Hi! I have a very simple set of embeddings of size |x| = [b, p, dim]
, where along each axis of p
, I applying some form of scaling to the dim
axis. In the original setting, matrix x
is supposed to be multiplied by matrix z
, where |z| = [b, p, dim]
. This gives us |original_result| = [b, p, p]
.
Now, I wish to multiply this by a diagonal matrix y
for every p
, where the diagonal is of size (dim, dim)
. This matrix y
also tracks gradient operations. The size of y
is |y| = [b, p, dim]
As such, I have been doing it this way:
x = x.unsqueeze(-2) #(b, p, 1, dim)
y = linear(x) # (b, p, dim)
y = torch.diag_embed(y) # (b, p, dim, dim)
result = torch.matmul(x, y) # (b, p, 1, dim)
new_result = torch.matmul(result.squeeze(-2), z) # (b, p, n)
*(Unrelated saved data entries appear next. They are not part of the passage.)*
1. CoCuAl (F-43m): r2SCAN meta-GGA electronic density of states near the Fermi level (within about 0.2 eV) 0.834 states/eV per atom, average Fermi velocity 3.073 10⁵ m/s
2. C3H7NO2Te (P212121): HSE06+D3(BJ) calculated smallest valence-to-conduction band gap at the same k-point 4.497 eV
3. AlHBrI (P-3m1): rev-vdW-DF2 E_form -0.35 eV per atom
4. MgErCu₂ (Fm-3m): HISS (remark: not the ground state) magnetic moment per atom 0.85 μB per atom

DFT results

According to r²SCAN, monoclinic zirconium disulfide (ZrS₂) in P2₁/c has an energy relative to the P42/nmc structure of -175.8 meV/atom.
Calculated properties

r²SCAN gives the Ga₆Mn (011) surface (P2₁/m, No. 11) a specific surface energy of 0.66 J/m².
r²SCAN predicts that the V₈AgK₇Te₈O₄₈ (101̄1) surface (P3̄, No. 147) has a specific surface energy of 0.44 J/m².
r2SCAN+rVV10 predicts that the WSr₆O₆F₆ (0001) surface (R3̄, No. 148) has a specific surface energy of 0.69 J/m².
r²SCAN gives the Ir₃PtPb₄O₁₄ (011) surface (Pmna, No. 53) a specific surface energy of 1.17 J/m².
r²SCAN gives the (10-12) surface of Zr2TlC (P63/mmc) a specific surface energy of 1.86 J/m².
r2SCAN+rVV10 gives the AcTe₂ (112) surface (P2₁/c, No. 14) a specific surface energy of 0.61 J/m².
r²SCAN predicts that the Nb₂Tl₄S₁₁ (101) surface (C2, No. 5) has a specific surface energy of 0.09 J/m².
r2SCAN+rVV10 gives the BeHgTe₂ (106) surface (I4̄2d, No. 122) a specific surface energy of 0.36 J/m².
r2SCAN+rVV10 gives the vanadyl arsenate (110) surface (P2₁/c, No. 14) a specific surface energy of 0.63 J/m².
PBEsol predicts that the MoWZr (211) surface (Imma, No. 74) has a specific surface energy of 3.00 J/m².
r2SCAN+rVV10 gives the (301) surface of Li3SbSe4 (Pna21) a specific surface energy of 0.38 J/m².
r²SCAN gives the TaSr₂N₃ (101) surface (Cmcm, No. 63) a specific surface energy of 0.97 J/m².
r²SCAN gives the Bi₃K₄SbO₁₂ (0001) surface (R3, No. 146) (remark: may be polar) a specific surface energy of 0.88 J/m².
r²SCAN gives the (001) surface of V2O5 (Pmmn) a specific surface energy of 0.13 J/m².
r2SCAN+rVV10 gives the Pt₇NbB (103) surface (P4/mcc, No. 124) a specific surface energy of 1.86 J/m².
r2SCAN+rVV10 predicts that the rhodium diantimonide (010) surface (P2₁/c, No. 14) has a specific surface energy of 1.29 J/m².
r2SCAN+rVV10 gives the Bi₃KCs₆F₂₀ (100) surface (Fmm2, No. 42) a specific surface energy of 0.03 J/m².
r²SCAN predicts that the potassium metatitanate (110) surface (Cc, No. 9) (remark: may be polar) has a specific surface energy of 0.52 J/m².
r2SCAN+rVV10 predicts that the (112) surface of Cs2NH2 (C2) (remark: perhaps lowered by a distortion) has a specific surface energy of 0.13 J/m².
r2SCAN+rVV10 gives the ordered CsNdSe₁.₅S₀.₅ (022̄1) surface (R3̄m, No. 166) a specific surface energy of 0.58 J/m².
r2SCAN+rVV10 gives the Cu₃Ac (101̄4) surface (R3̄m, No. 166) a specific surface energy of 1.16 J/m².
r²SCAN predicts that the ZnPt₂Li (110) surface (Fm3̄m, No. 225) has a specific surface energy of 1.52 J/m².
r²SCAN gives the (100) surface of InAlF4 (C2/c) a specific surface energy of 0.12 J/m².
r²SCAN gives the (001) surface of Ba4Hf2TaO10 (I4/mmm) a specific surface energy of 0.50 J/m².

Now, from what I have noticed, this multiplication makes the GPU memory explode. Without producing y
and doing any matmul, the GPU usage is about 5GB. However, once I introduce y
and do the operations, the GPU usage hits 21GB.
I am wondering how we can make this operation smoother. Are there more efficient operations that I can take advantage of so as to reduce the computing cost?